> WHAT IS EXPECTED: Begin at the line containing "O -4.216 4.216 14.66" in the entries below and end at the line containing "O -6.058 -2.359 6.543"; transcribe that range exactly and nothing outside it.

> SUPPLIED RECORDS:
Relaxed structures from a DFT study of interstitial C in MgO (Fm-3m)

They can include metastable forms and reference structures, such as a clean host or a free molecule. Learned potentials proposed many of the starting structures, and made any amorphous part.

A periodic cell (CMg39O39, atomic moments summing to 1.3 μB), relaxed in r2SCAN:
79
Lattice="-6.306 4.204 6.306 -6.306 -6.306 4.204 6.306 4.204 6.306" pbc="T T T"
O -2.116 -2.089 2.088
Mg -2.126 0.003 2.089
O -0.015 0.014 2.091
Mg -4.247 -4.161 4.014
O -4.225 -2.018 4.115
Mg -2.128 -2.089 4.191
Mg -4.215 0.036 4.16
O -2.11 0.022 4.187
Mg 0 0.012 4.188
O -4.216 2.115 4.197
Mg -2.127 2.12 4.208
O -0.02 2.118 4.192
Mg 2.086 2.121 4.357
C -4.474 -3.943 6.052
Mg -6.502 -4.155 6.26
O -2.109 -2.091 6.288
O -6.398 -2.01 6.28
Mg -4.25 -1.908 6.256
Mg -6.35 0.042 6.282
Mg -2.105 0.02 6.284
O -0.021 0.016 6.291
O -4.221 0.058 6.282
O -6.294 2.124 6.317
Mg -4.21 2.114 6.285
O -2.115 2.109 6.286
Mg -0.027 2.12 6.299
O 2.089 2.12 6.326
O -8.425 -2.089 8.395
Mg -6.317 -2.089 8.375
O -4.213 -2.085 8.392
Mg -2.109 -2.101 8.393
Mg -8.409 0.011 8.387
O -6.317 0.017 8.386
Mg -4.219 0.018 8.396
O -2.134 0.007 8.372
Mg -0.041 0.01 8.367
Mg -6.334 2.107 8.401
O -4.217 2.076 8.397
Mg -2.087 2.095 8.394
O 0.002 2.096 8.379
Mg 2.087 2.139 8.371
Mg -4.218 4.046 8.394
O -2.015 4.124 8.376
Mg 0.011 4.188 8.389
O 2.092 4.231 8.383
O -3.701 5.823 8.884
O -0.085 0.022 10.422
O -10.521 -2.09 10.501
Mg -8.417 -2.088 10.508
O -6.306 -2.088 10.48
Mg -4.215 -2.073 10.503
O -2.119 -2.084 10.507
Mg -0.015 -2.07 10.496
O -8.416 0.013 10.496
Mg -6.305 0.011 10.473
O -4.215 0.011 10.491
Mg -2.136 0.012 10.466
O -6.33 2.104 10.492
Mg -4.222 2.095 10.522
O -2.129 2.107 10.496
Mg -0.026 2.126 10.485
Mg -2.118 4.23 10.482
O -0.001 4.233 10.494
Mg 0.007 6.331 10.525
O -4.232 4.129 10.583
O -2.019 6.34 10.586
Mg -8.234 0.019 12.59
O -6.269 0.013 12.592
Mg -4.214 0.013 12.598
O -2.158 0.019 12.602
Mg -6.301 2.131 12.591
O -4.214 2.095 12.615
Mg -2.141 2.148 12.591
Mg -4.218 4.197 12.61
O -2.122 4.229 12.608
Mg -2.086 6.327 12.617
O -6.306 2.123 14.691
Mg -4.215 2.101 14.696
O -4.216 4.216 14.66

A periodic cell (CMg39O39, charge +4), relaxed in HSE06:
79
Lattice="-6.306 4.204 6.306 -6.306 -6.306 4.204 6.306 4.204 6.306" pbc="T T T"
O -2.101 -2.107 2.098
Mg -2.148 -0.044 2.109
O -0.006 -0.03 2.103
O 0.248 2.344 3.958
Mg -4.214 -4.203 4.096
O -4.197 -2.113 4.174
Mg -2.055 -2.118 4.16
Mg 0.012 -0.11 4.191
Mg -4.212 0.039 4.164
O -2.065 0.036 4.195
O -4.221 2.11 4.208
Mg -2.216 2.114 4.193
Mg 2.337 1.87 4.418
Mg -6.539 -4.426 6.076
Mg -3.97 -1.882 6.084
O -2.058 -2.107 6.297
O -4.199 0.033 6.297
Mg -6.293 0.101 6.309
Mg -2.044 0.061 6.283
O 0.017 0.05 6.251
O -6.295 2.116 6.306
Mg -4.196 2.125 6.295
O -2.062 2.132 6.266
O 2.109 2.102 6.326
O -0.004 4.202 6.337
Mg 0.014 2.121 6.402
Mg -2.159 4.217 6.367
Mg 2.091 4.191 6.408
O -4.444 -3.971 6.55
O -6.058 -2.359 6.543
C -5.251 -3.16 7.352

> ANSWER AREA:
O -4.216 4.216 14.66

A periodic cell (CMg39O39, charge +4), relaxed in HSE06:
79
Lattice="-6.306 4.204 6.306 -6.306 -6.306 4.204 6.306 4.204 6.306" pbc="T T T"
O -2.101 -2.107 2.098
Mg -2.148 -0.044 2.109
O -0.006 -0.03 2.103
O 0.248 2.344 3.958
Mg -4.214 -4.203 4.096
O -4.197 -2.113 4.174
Mg -2.055 -2.118 4.16
Mg 0.012 -0.11 4.191
Mg -4.212 0.039 4.164
O -2.065 0.036 4.195
O -4.221 2.11 4.208
Mg -2.216 2.114 4.193
Mg 2.337 1.87 4.418
Mg -6.539 -4.426 6.076
Mg -3.97 -1.882 6.084
O -2.058 -2.107 6.297
O -4.199 0.033 6.297
Mg -6.293 0.101 6.309
Mg -2.044 0.061 6.283
O 0.017 0.05 6.251
O -6.295 2.116 6.306
Mg -4.196 2.125 6.295
O -2.062 2.132 6.266
O 2.109 2.102 6.326
O -0.004 4.202 6.337
Mg 0.014 2.121 6.402
Mg -2.159 4.217 6.367
Mg 2.091 4.191 6.408
O -4.444 -3.971 6.55
O -6.058 -2.359 6.543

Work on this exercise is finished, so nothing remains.